According to Elle, "there's more bright white (as opposed to winter white) than ever before in the fall season. Whites were shown [on the runway] with hair off the face, perhaps a pop of color at the mouth, and toned-down shoes, as if to proclaim that right now, white is the opposite of frivolous."
Similarly breaking standard rules, bright pinks, oranges and blues normally reserved for the summer months, are seen in nearly all the September issue fashion editorial spreads this year. If jewel tones, mostly notably seen from Gucci, are in for Fall, then maybe there aren't any rules.
Then we have our fashion forerunners like Lady Gaga, who makes wearing white after Labor Day seem like a slap on the wrist in comparison to her wacky wardrobe, which seemingly lacks any trace of pants and instead includes packaged lunch meat.
While most of my New York neighbors were spotted today in head-to-toe white shopping and BBQing in the last moments of summer, I predict they will not be putting white away just yet.
As winter white has become a staple over the past few years, this season white will live on past Labor Day. So how should you wear white past Labor Day? Here's 5 rules to follow to wear post-Labor Day white.

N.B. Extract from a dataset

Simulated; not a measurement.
{"title": "H₂O₂ breaking the Ge–Si back bond of (*Si)₂(*SiH)GeH, on Si(100)-(2×1), with one H on each dimer atom", "sort": "cleavage of a back bond", "process": "chemical etching, by neutral molecules or atoms in a vacuum, with no ions, light or solvent", "equation": "(*Si)₂(*SiH)GeH + H₂O₂(g) → (*Si)(*SiH)GeH(OH) + *Si(OH)", "notation": "A star marks an atom that is bound to the rest of the solid, a dot a dangling bond, and (g) one molecule or atom in the gas.", "surface": "Si(100)-(2×1), with one H on each dimer atom. Ge took the place of the reacting Si atom.", "molecules": ["H₂O₂, hydrogen peroxide"], "series": [{"series": "A molecule breaks one of a surface atom's bonds (the proton's relay: none; the surface: Si(100)-(2×1), with one H on each dimer atom; the site: 1; the bond: to *Si (a back bond); the atom's end groups: H; the atom's bonds to the solid: 3; the reacting element: Ge)", "what_changes": "the etchant", "here": "H₂O₂"}, {"series": "A molecule breaks one of a surface atom's bonds (the etchant: H₂O₂; the proton's relay: none; the surface: Si(100)-(2×1), with one H on each dimer atom; the site: 1; the atom's end groups: H; the atom's bonds to the solid: 3; the reacting element: Ge; the kind of bond: one to the solid)", "what_changes": "the bond", "here": "to *Si (a back bond)"}, {"series": "A molecule breaks one of a surface atom's bonds (the etchant: H₂O₂; the proton's relay: none; the surface: Si(100)-(2×1), with one H on each dimer atom; the site: 1; the bond: to *Si (a back bond); the atom's end groups: H; the atom's bonds to the solid: 3)", "what_changes": "the reacting element", "here": "Ge"}], "method":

1. Do not wear white in light fabrics. Not only will linen not keep you warm in the upcoming chilly months (in the Northeast regions of the U.S.), but linens and slinky cotton are not excusable fabrics for fall or winter. Instead, wear a heavier fabric or layer leftover summer linens in white with another lightweight material for a layered look.
2. Pair white with darker colors: White can be paired with a darker color for the colder months. Instead of head-to-toe white dominating an outfit, choose one white piece and put it together with something dark, possibly black or dark brown.
3. Consider off-white: Off-white is often referred to as winter white. Creams, beiges and nudes look really great with remnants of a summer tan and pair well with drabby fall colors.
4. Try the staple white blazer: If you're craving to don some white in winter, invest in a white blazer in a material that could work for all seasons. White blazers are perfect for breaking the chill in the summer on a boat or wearing to the office in Fall with black pants.
5. Accessorize in white: If you are conservative in your fashion habits, and still obey your grandmother unlike me, you can try white in an accessory. A white bag or belt or even shoes can pair well with Fall attire.